March 11 roundup

  • Slightly afield from law, but good watching: Yale’s Nicholas Christakis speaks at Cato on his new book Blueprint: The Evolutionary Origins of a Good Society [Cato Forum]
  • Tech platform regulation: “The ‘EARN IT’ Act Is Another Terrible Proposal to ‘Reform’ Section 230” [Eric Goldman and more] “Why Does The NY Times Seem Literally Incapable Of Reporting Accurately On Section 230?” [Mike Masnick, TechDirt]
  • Author of new book, a Fordham lawprof, “wants the U.S. Supreme Court (and other federal courts) to enforce international law standards against backward American states and localities.” It’s a no-go, says Jeremy Rabkin [Law and Liberty reviewing Martin Flaherty, Restoring the Global Judiciary]
  • Police transparency, Annie E. Casey Foundation, county liquor stores and bicycle licenses in Montgomery County, and more in my new Maryland policy roundup [Free State Notes]
  • Yikes: former BigLaw partner who specialized in product liability subrogation claims sentenced to five years on charges of defrauding almost $3.5 million from insurers, manufacturers and others [Judy Greenwald, Business Insurance]
  • Somehow missed this in 2018: Texas lawyer disbarred for barratry is re-elected while in jail [Lowering the Bar]

3 Comments

  • It’s easy to understand why OTB lost money in New York as there were “unlicensed” competitors in the private sector that offered better service with lower overhead. To lose money on a monopoly sale of liquor takes a special skill.

    • Disagree, Mr. B.
      At least in Suffolk County (Long Island) the OTB was famous as a patronage dump. Politicians, their supporters, relatives, etc., would draw salaries there on a “semi-no-show” basis, and lots of money would be spent on Stuff.

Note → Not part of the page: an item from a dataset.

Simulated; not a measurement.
{"material": "amorphous Al₀.₇Lu₀.₃O₀.₉₁N₀.₃₉ on GaN", "family": "amorphous insulators on GaN and silicon carbide", "design": {"channel": "GaN", "host": "Al", "guest": "Lu", "share": 0.3, "nitrogen": 0.3}, "what": "one cell of amorphous Al₀.₇Lu₀.₃O₀.₉₁N₀.₃₉", "formula": "Al37Lu16N21O48", "method": "Quenched from the melt with the learned potential PET-MAD, which also gave the vibrations, and relaxed with its cell in r²SCAN (our DFT code). The gap with vibrations is from one snapshot, so its difference from the gap at rest is noisy. A gap is at Γ. It passes over one filled level for every 20 anions, and up to as many empty ones that are spread over fewer than ten atoms. The optical permittivity is from r²SCAN in VASP.", "check_against_measurements": {"summary": "Barriers for holes were compared with 18 photoemission values from three groups, mostly of simple oxides on GaN. A change of insulator within one group's values was 0.63 eV off, against 1.03 eV for predicting no change, but among the metal oxides alone it was hardly better than predicting no change. Barriers for electrons failed the same check (1.6 eV off, no better than no change), and oxynitrides, the interface's own dipole and the other properties are unchecked.", "properties": {"barrier for holes": {"bar": "missed, with an error in a change of 0.63 eV, where 0.5 was allowed and predicting no change gives 1.03", "least_change_taken_as_resolved": "0.65 eV"}}, "failed": {"barrier for electrons": "an error in a change of 1.63 eV, against a bar of 0.50 and 1.60 for predicting no change"}}, "known_limit": "Against 12 measured cases on GaN and SiC, ten of this method's conduction edges were within about 0.8 eV, as often high as low. MgO's was about 3 eV too low, and that of an oxide of Al and Ti 1.5 eV too high. So a change in the barrier for electrons between insulators was no better than predicting none.", "caveats": ["By our own rule, a cell is partly crystallised if its cations' strongest Bragg peak is over half a perfect crystal's. Glassy ones have 0.15 to 0.4 of it, and some lie between.", "The hybrid's gaps of these glasses can miss those of real films by about 2 eV either way. Silica's is 9.9 eV against a measured 8.9 (Afanas'ev and Stesmans, 2000), and MgO's barriers on GaN are 2.3 eV for holes and 0.1 for electrons, against a measured 1.2 and 2.8 (Supardan and colleagues, 2019)."], "quench_ps": 14.4, "partly_crystallised": false, "gap_ev": {"r2scan": 3.035, "hse06": 3.868, "dielectric_dependent_pbe0": 4.884, "dielectric_dependent_pbe0_with_vibrations": 4.79}, "cations": {"Al": {"anions_around": 4.027, "median_bond_angstrom": 1.815}, "Lu": {"anions_around": 6.25, "median_bond_angstrom": 2.276}}, "largest_force_left_ev_angstrom": 0.03, "structure_from_learned_potential": {"lattice_angstrom": [[11.548, 0.0, 0.0], [0.0, 11.548, 0.0], [0.0, 0.0, 11.548]], "sites_fractional": [["Lu", 0.7556, 0.3029, 0.3247], ["O", 0.9141, 0.3763, 0.2249], ["N", 0.5472, 0.5463, 0.4952], ["O", 0.5359, 0.0546, 0.1214], ["N", 0.3655, 0.2342, 0.1428], ["O", 0.6443, 0.4407, 0.2722], ["O", 0.4789, 0.1073, 0.4818], ["Al", 0.3538, 0.3732, 0.2155], ["N", 0.3538, 0.1143, 0.9296], ["Lu", 0.3342, 0.1893, 0.6229], ["O", 0.8647, 0.1392, 0.2606], ["N", 0.2049, 0.6463, 0.965], ["N", 0.0906, 0.6212, 0.6847], ["N", 0.6989, 0.0966, 0.6234], ["Al", 0.0651, 0.3517, 0.2608], ["O", 0.4488, 0.8876, 0.5964], ["Al", 0.7548, 0.8866, 0.3623], ["Al", 0.7559, 0.9572, 0.5808], ["Lu", 0.9124, 0.6415, 0.3897], ["Lu", 0.9658, 0.7644, 0.6993], ["O", 0.1291, 0.0324, 0.8442], ["Al", 0.166, 0.6101, 0.5488], ["Lu", 0.0059, 0.6624, 0.9714], ["Al", 0.6786, 0.083, 0.1841], ["Al", 0.4591, 0.1628, 0.0372], ["Lu", 0.6276, 0.5465, 0.1185], ["Al", 0.7836, 0.4809, 0.8441], ["O", 0.9494, 0.7608, 0.5119], ["N", 0.76, 0.4197, 0.9995], ["Al", 0.5901, 0.1929, 0.5548], ["Al", 0.2267, 0.5164, 0.3615], ["Al", 0.9124, 0.1087, 0.403], ["Lu", 0.192, 0.4637, 0.0358], ["O", 0.2151, 0.225, 0.4804], ["Lu", 0.2104, 0.1252, 0.1128], ["Lu", 0.8211, 0.231, 0.6847], ["Al", 0.9968, 0.5021, 0.7461], ["N", 0.877, 0.616, 0.8215], ["O", 0.9807, 0.1481, 0.7109], ["O", 0.8289, 0.4938, 0.4876], ["Al", 0.9319, 0.3834, 0.5008], ["N", 0.4186, 0.4926, 0.1306], ["Al", 0.9066, 0.1372, 0.1092], ["N", 0.9998, 0.0086, 0.0843], ["Lu", 0.5625, 0.8513, 0.1323], ["O", 0.2099, 0.9106, 0.0016], ["Al", 0.1596, 0.7537, 0.3243], ["N", 0.2527, 0.4705, 0.5204], ["O", 0.7117, 0.1968, 0.8375], ["N", 0.2752, 0.766, 0.2067], ["Al", 0.5462, 0.4196, 0.3921], ["Al", 0.1512, 0.3551, 0.528], ["O", 0.0538, 0.0554, 0.4319], ["Al", 0.5494, 0.5541, 0.7705], ["Al", 0.4849, 0.8619, 0.7463], ["N", 0.1111, 0.6239, 0.3959], ["O", 0.3016, 0.6777, 0.5938], ["O", 0.7972, 0.8606, 0.6894], ["O", 0.3358, 0.8768, 0.7897], ["Al", 0.9007, 0.3941, 0.07], ["O", 0.5059, 0.1949, 0.6909], ["O", 0.654, 0.7558, 0.0033], ["Al", 0.6755, 0.4683, 0.5674], ["Al", 0.2704, 0.7696, 0.0416], ["O", 0.0295, 0.8482, 0.3146], ["O", 0.6331, 0.1705, 0.2962], ["O", 0.2209, 0.2537, 0.7503], ["O", 0.0512, 0.3821, 0.4096], ["Al", 0.508, 0.9569, 0.4786], ["Al", 0.281, 0.9854, 0.8798], ["Lu", 0.5735, 0.708, 0.3973], ["O", 0.1089, 0.451, 0.8421], ["O", 0.0106, 0.4943, 0.051], ["O", 0.7509, 0.1566, 0.0719], ["O", 0.8755, 0.2421, 0.478], ["Al", 0.6121, 0.1041, 0.7615], ["O", 0.946, 0.2536, 0.018], ["O", 0.1696, 0.2666, 0.9886], ["Al", 0.9803, 0.8799, 0.1734], ["O", 0.2389, 0.0431, 0.6392], ["Al", 0.171, 0.1272, 0.3674], ["O", 0.4673, 0.8964, 0.343], ["O", 0.546, 0.2864, 0.9927], ["Lu", 0.4445, 0.1515, 0.2932], ["O", 0.0258, 0.3864, 0.6212], ["O", 0.6462, 0.8923, 0.4782], ["O", 0.4154, 0.5172, 0.7068], ["Lu", 0.0451, 0.2725, 0.8498], ["N", 0.5428, 0.5449, 0.9339], ["Al", 0.0003, 0.9045, 0.4693], ["O", 0.3612, 0.5925, 0.3568], ["N", 0.6794, 0.4766, 0.7226], ["Al", 0.3953, 0.6345, 0.2139], ["N", 0.2019, 0.4291, 0.2308], ["Al", 0.3179, 0.8988, 0.3034], ["O", 0.4265, 0.3365, 0.348], ["O", 0.5767, 0.966, 0.8088], ["N", 0.2779, 0.0479, 0.282], ["O", 0.3349, 0.3994, 0.9083], ["N", 0.5447, 0.6893, 0.2189], ["O", 0.7148, 0.9385, 0.2241], ["O", 0.756, 0.7343, 0.3545], ["O", 0.8943, 0.3791, 0.7916], ["Al", 0.0608, 0.943, 0.951], ["Al", 0.7003, 0.2709, 0.9723], ["Al", 0.2874, 0.2544, 0.8885], ["Al", 0.0945, 0.0479, 0.6926], ["O", 0.1018, 0.2039, 0.2499], ["Al", 0.521, 0.7006, 0.9364], ["O", 0.2324, 0.8491, 0.4238], ["N", 0.8527, 0.9711, 0.4523], ["Lu", 0.7328, 0.7681, 0.8321], ["O", 0.4224, 0.7881, 0.0128], ["O", 0.0629, 0.9133, 0.6216], ["Lu", 0.2494, 0.5672, 0.7921], ["Lu", 0.2631, 0.86, 0.6084], ["Al", 0.4595, 0.4251, 0.9895], ["O", 0.9917, 0.8325, 0.8774], ["N", 0.6433, 0.327, 0.491], ["Al", 0.3929, 0.5513, 0.5574], ["N", 0.5543, 0.7231, 0.7805], ["O", 0.95, 0.7469, 0.121]]}, "structure_after_r2scan": {"lattice_angstrom": [[11.691, 0.253, 0.005], [0.253, 11.416, -0.174], [0.005, -0.174, 11.564]], "sites_fractional": [["Lu", 0.7517, 0.2995, 0.3274], ["O", 0.9099, 0.3832, 0.2283], ["N", 0.5443, 0.551, 0.4976], ["O", 0.5414, 0.0515, 0.1149], ["N", 0.3653, 0.229, 0.1429], ["O", 0.6381, 0.4374, 0.2732], ["O", 0.4794, 0.1094, 0.4824], ["Al", 0.3534, 0.3721, 0.2135], ["N", 0.3604, 0.1137, 0.924], ["Lu", 0.3316, 0.1909, 0.622], ["O", 0.8678, 0.1398, 0.2635], ["N", 0.2042, 0.6478, 0.9659], ["N", 0.0861, 0.6175, 0.6868], ["N", 0.6977, 0.0996, 0.6223], ["Al", 0.0616, 0.3564, 0.2625], ["O", 0.4531, 0.8833, 0.5896], ["Al", 0.7601, 0.8832, 0.3578], ["Al", 0.7569, 0.9572, 0.5774], ["Lu", 0.9186, 0.6309, 0.3947], ["Lu", 0.9663, 0.7692, 0.6989], ["O", 0.134, 0.0332, 0.8432], ["Al", 0.1637, 0.612, 0.5524], ["Lu", 0.0059, 0.6639, 0.966], ["Al", 0.6799, 0.0794, 0.1791], ["Al", 0.4609, 0.1615, 0.0344], ["Lu", 0.6196, 0.536, 0.1178], ["Al", 0.7827, 0.4822, 0.8449], ["O", 0.9499, 0.7619, 0.5107], ["N", 0.7587, 0.4216, 0.9999], ["Al", 0.5873, 0.1966, 0.5562], ["Al", 0.2296, 0.515, 0.3633], ["Al", 0.9124, 0.1078, 0.4051], ["Lu", 0.1887, 0.4651, 0.0403], ["O", 0.2107, 0.2261, 0.4807], ["Lu", 0.212, 0.1256, 0.1154], ["Lu", 0.817, 0.2323, 0.6913], ["Al", 0.9933, 0.5032, 0.7466], ["N", 0.8715, 0.6184, 0.82], ["O", 0.9795, 0.1487, 0.7144], ["O", 0.8214, 0.4922, 0.4926], ["Al", 0.9284, 0.3815, 0.5059], ["N", 0.4148, 0.49, 0.1301], ["Al", 0.9093, 0.1409, 0.1128], ["N", 0.0039, 0.0104, 0.084], ["Lu", 0.5619, 0.8489, 0.1347], ["O", 0.2162, 0.916, 0.0021], ["Al", 0.1642, 0.754, 0.3243], ["N", 0.2529, 0.4693, 0.5208], ["O", 0.7097, 0.1933, 0.8405], ["N", 0.278, 0.7644, 0.2065], ["Al", 0.5403, 0.4204, 0.392], ["Al", 0.1476, 0.3612, 0.5263], ["O", 0.0536, 0.0558, 0.4345], ["Al", 0.5475, 0.5472, 0.7696], ["Al", 0.4884, 0.8599, 0.7402], ["N", 0.1156, 0.6283, 0.3977], ["O", 0.2948, 0.6773, 0.6003], ["O", 0.7962, 0.861, 0.6867], ["O", 0.3419, 0.8771, 0.7852], ["Al", 0.8989, 0.399, 0.0733], ["O", 0.5032, 0.1993, 0.6917], ["O", 0.6512, 0.7578, 0.9991], ["Al", 0.6724, 0.4668, 0.5671], ["Al", 0.2731, 0.7699, 0.0421], ["O", 0.0363, 0.8523, 0.3128], ["O", 0.6323, 0.168, 0.2941], ["O", 0.2181, 0.2552, 0.7531], ["O", 0.0433, 0.3922, 0.4118], ["Al", 0.5111, 0.9572, 0.4771], ["Al", 0.2854, 0.9858, 0.8797], ["Lu", 0.5843, 0.7062, 0.3966], ["O", 0.102, 0.4552, 0.8474], ["O", 0.0067, 0.4975, 0.0562], ["O", 0.7539, 0.1586, 0.0754], ["O", 0.8728, 0.2427, 0.4835], ["Al", 0.6111, 0.1052, 0.7594], ["O", 0.9473, 0.2546, 0.022], ["O", 0.1711, 0.2684, 0.9907], ["Al", 0.986, 0.8845, 0.173], ["O", 0.2374, 0.0464, 0.6365], ["Al", 0.1673, 0.1259, 0.3688], ["O", 0.4696, 0.8975, 0.3408], ["O", 0.5452, 0.2863, 0.9955], ["Lu", 0.4455, 0.1486, 0.2925], ["O", 0.0247, 0.3886, 0.6224], ["O", 0.6508, 0.892, 0.4733], ["O", 0.4151, 0.5135, 0.7057], ["Lu", 0.0451, 0.2735, 0.8535], ["N", 0.537, 0.543, 0.932], ["Al", 0.0024, 0.9032, 0.4687], ["O", 0.3606, 0.587, 0.3574], ["N", 0.6805, 0.4659, 0.7229], ["Al", 0.3951, 0.633, 0.2179], ["N", 0.1991, 0.4268, 0.2325], ["Al", 0.3203, 0.8972, 0.3042], ["O", 0.4249, 0.337, 0.3464], ["O", 0.5808, 0.9636, 0.7988], ["N", 0.2794, 0.0484, 0.2827], ["O", 0.3311, 0.3985, 0.9077], ["N", 0.543, 0.6855, 0.2203], ["O", 0.7171, 0.9343, 0.2215], ["O", 0.7649, 0.7279, 0.35], ["O", 0.8953, 0.3788, 0.7943], ["Al", 0.0676, 0.9454, 0.9495], ["Al", 0.6993, 0.2713, 0.9754], ["Al", 0.2861, 0.2529, 0.8888], ["Al", 0.0961, 0.049, 0.6925], ["O", 0.099, 0.2054, 0.2525], ["Al", 0.5216, 0.7018, 0.933], ["O", 0.2381, 0.8496, 0.4227], ["N", 0.8539, 0.9707, 0.4499], ["Lu", 0.7284, 0.7706, 0.8273], ["O", 0.4224, 0.7903, 0.0142], ["O", 0.0669, 0.9119, 0.6198], ["Lu", 0.2454, 0.5601, 0.794], ["Lu", 0.2684, 0.8622, 0.6047], ["Al", 0.4547, 0.4263, 0.9855], ["O", 0.0013, 0.8349, 0.8744], ["N", 0.6369, 0.3269, 0.4887], ["Al", 0.3909, 0.552, 0.5584], ["N", 0.5561, 0.7177, 0.7769], ["O", 0.9533, 0.7534, 0.1157]]}, "run_times": ["r²SCAN and HSE06 on the channel's crystal in our DFT code (4 atoms): 11 s on 16 vCPUs (Intel Xeon).", "melt, quench and vibrations of the glass with PET-MAD, 6 runs (122 atoms): 2,186 to 2,506 s each on 4 vCPUs (AMD EPYC).", "r²SCAN relaxation of the glass in our DFT code, 6 runs (122 atoms): 172 to 627 s each on 16 vCPUs (AMD EPYC, Intel Xeon).", "levels of the glass in our DFT code, once with HSE06 and twice with dielectric-dependent PBE0, 6 runs (122 atoms): 349 to 1,101 s each on 16 vCPUs (AMD EPYC, Intel Xeon).", "melt and quench of the insulator on the channel with PET-MAD, 10 runs (298 atoms): 1,158 to 2,113 s each on 16 vCPUs (AMD EPYC).", "r²SCAN relaxation of the stack in our DFT code, 10 runs (388 atoms): 337 to 1,440 s each on 16 vCPUs (AMD EPYC, Intel Xeon)."]}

      When politicians view a government operation, they do not see it as an operational entity that does things and should do those things well, but more like a budget, with money to spend on patronage.

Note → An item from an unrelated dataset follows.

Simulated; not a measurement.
{"material": "amorphous Ge₂₃As₇Se₃₉S₃₁", "nominal_atomic_percent": {"As": 7.0, "Ge": 23.0, "S": 31.0, "Se": 39.0}, "how_its_cells_were_made": "A learned potential (a NEP) cooled 6 melts of about 100 atoms (starting temperature 1200 K) at 0.7 K/ps, under 0.3 GPa, and another, PET-MAD, annealed them. VASP, in r²SCAN+rVV10 without spin, then relaxed each glass's atoms and volume at 0 K. The melts were cooled under a load, which was chosen to bring six trial glasses near their measured densities. So fast a quench leaves more disorder than a real glass has, and the composition may really crystallise or unmix.", "cell": "Number 4 of 6. One cell's values scatter about the glass's.", "atoms_in_the_cell": {"As": 8, "Ge": 23, "S": 31, "Se": 39}, "structure": {"method": "A learned potential's quench, last relaxed in r²SCAN+rVV10 by our DFT code.", "cubic_cell_side_angstrom": 14.367, "positions_angstrom": {"As": [[11.16, 2.34, 9.36], [2.17, 4.88, 2.56], [9.97, 13.93, 1.16], [11.77, 9.65, 4.97], [0.14, 9.88, 1.26], [7.95, 4.68, 4.94], [8.18, 13.98, 4.12], [8.06, 13.38, 13.99]], "Ge": [[4.03, 14.31, 10.69], [2.83, 11.83, 7.06], [0.22, 6.63, 0.64], [5.44, 4.61, 10.4], [3.83, 2.31, 2.11], [5.41, 1.48, 8.59], [11.98, 3.13, 6.03], [11.43, 13.84, 12.54], [5.0, 13.66, 5.9], [5.16, 8.05, 10.91], [0.79, 4.76, 6.86], [11.17, 8.51, 10.22], [4.67, 14.24, 13.93], [13.61, 7.72, 12.31], [10.37, 14.34, 6.84], [9.26, 7.44, 5.47], [12.47, 6.39, 4.75], [2.75, 6.3, 9.09], [11.5, 11.92, 9.21], [10.03, 2.27, 12.75], [8.64, 9.82, 10.34], [8.98, 6.58, 0.26], [6.49, 5.9, 13.27]], "S": [[9.29, 8.09, 9.1], [3.24, 4.66, 10.52], [5.9, 1.26, 6.43], [12.11, 8.05, 3.31], [8.7, 13.04, 6.11], [6.22, 0.08, 10.13], [6.12, 3.87, 12.4], [1.33, 8.05, 1.96], [6.38, 6.56, 9.84], [14.31, 11.36, 4.36], [8.89, 6.3, 3.6], [8.4, 6.7, 12.47], [6.34, 3.51, 8.7], [12.11, 1.53, 13.14], [4.82, 8.04, 3.78], [2.18, 2.82, 3.53], [9.48, 0.96, 8.62], [12.27, 6.71, 10.81], [3.66, 1.22, 12.47], [0.56, 5.91, 8.79], [10.26, 9.68, 11.9], [11.25, 7.0, 6.52], [6.39, 10.27, 1.88], [9.44, 8.62, 1.07], [11.02, 1.28, 5.18], [4.66, 9.18, 2.05], [3.25, 1.18, 8.98], [3.81, 6.15, 7.15], [7.01, 5.84, 1.06], [6.75, 0.69, 0.23], [0.09, 4.67, 1.64]], "Se": [[7.54, 6.34, 6.66], [12.75, 13.31, 10.72], [6.35, 10.15, 10.76], [2.69, 13.58, 5.42], [7.67, 9.63, 0.19], [10.86, 4.18, 7.83], [11.37, 12.35, 14.34], [4.93, 12.16, 13.06], [3.56, 4.16, 0.66], [9.06, 3.12, 0.35], [1.1, 6.36, 12.8], [11.76, 4.27, 3.98], [3.04, 12.15, 10.78], [12.17, 11.65, 3.67], [9.12, 11.96, 9.35], [3.06, 4.15, 6.6], [1.4, 10.27, 13.6], [12.63, 9.85, 8.95], [5.66, 4.48, 4.25], [5.12, 12.06, 7.65], [12.26, 12.99, 7.24], [3.09, 8.53, 9.84], [12.5, 7.58, 0.06], [1.25, 11.55, 2.58], [1.45, 12.26, 8.93], [14.18, 2.61, 6.75], [14.11, 10.04, 11.94], [2.49, 9.65, 6.13], [9.33, 9.76, 5.13], [9.79, 3.65, 10.86], [9.12, 0.09, 11.97], [5.97, 2.38, 3.16], [4.79, 9.39, 5.5], [9.11, 12.27, 2.65], [0.42, 6.39, 5.17], [6.05, 12.94, 3.91], [3.35, 0.1, 1.52], [10.68, 4.88, 0.48], [4.66, 7.39, 13.11]]}}, "density": {"method": "The volume that VASP's r²SCAN+rVV10 gave after the learned potential's quench.", "known_error": "It was about 4% under the measured density in 32 chalcogenide glasses and films.", "g_per_cm3": 3.55}, "thermal_conductivity": {"method": "Calculated by the harmonic theory of Allen and Feldman, in r²SCAN+rVV10 without spin, by our plane-wave PAW DFT code. That relaxed the cell's atoms again at its volume, to 0.003 eV/Å, and found its force constants by perturbation theory, at 300 eV and Γ. They were interpolated to 4×4×4 wavevectors, with the long-ranged forces of the Born charges. A mode's diffusivity sums its couplings to the others by the heat flux, and we gave that sum's delta function a Gaussian's standard deviation of 0.49 meV, which is four spacings of the lower half of the modes. The modes have Bose–Einstein statistics, and the structure is frozen at every temperature. Anharmonicity, the long free paths of sound waves, any electrons' heat and a film's interfaces are left out.", "known_error": "It usually reads low, and it failed its check on changes. For about 35 chalcogenide glasses and films at room temperature, it gave a median of about 0.75 of the measured value, and 0.6 to 1.15 for eight in ten. Most bulk selenides read about 0.7, as did Ge₂Sb₂Te₅, the best-measured film, while one laboratory's films and two Te-rich glasses mostly read high. It followed the changes among bulk Ge–Ga–Se glasses, but among like tellurides it did worse than assuming none. Other temperatures are unchecked, and many such glasses soften or crystallise below 600 K.", "at_300_k_w_per_m_k": 0.138, "along_x_y_and_z_at_300_k_w_per_m_k": [0.12, 0.131, 0.162], "by_temperature_w_per_m_k": {"100 K": 0.12, "150 K": 0.13, "200 K": 0.134, "250 K": 0.136, "300 K": 0.138, "400 K": 0.139, "500 K": 0.14, "600 K": 0.141}}, "dielectric_response": {"method": "Perturbation theory in r²SCAN+rVV10 by our DFT code, on one shifted k-point, with the ions' part from the harmonic modes at Γ. One soft mode can dominate that part in a cell.", "known_error": "These weren't checked against measurements, and defect levels in a quenched cell's gap can inflate them. In 99 chalcogenide cells the electronic constant was a median 6% above that of a method in VASP, and the static one 9%.", "electronic_dielectric_constant": 5.54, "static_dielectric_constant": 7.43, "mean_born_charges_e": {"As": 1.56, "Ge": 2.43, "S": -1.17, "Se": -0.83}}, "run_times": ["r²SCAN+rVV10 relaxation, perturbation theory with a field and Allen–Feldman sums in our DFT code (101 atoms): 910 s on 16 vCPUs (AMD EPYC)."]}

      Suffolk OTB miscalculated, and larded up expenditures to the point that the operation went into the red.

      Had cooler heads prevailed, the OTB would have been run in such a way that it barely squeaked by every year, while maximizing available patronage. This was not done, and thus the tsimmes.

  • Montgomery MD liquor monopoly–
    Can they simply jack up their monopoly liquor prices? Or are they already so high that leakage from the black market will cancel out higher per-unit revenue?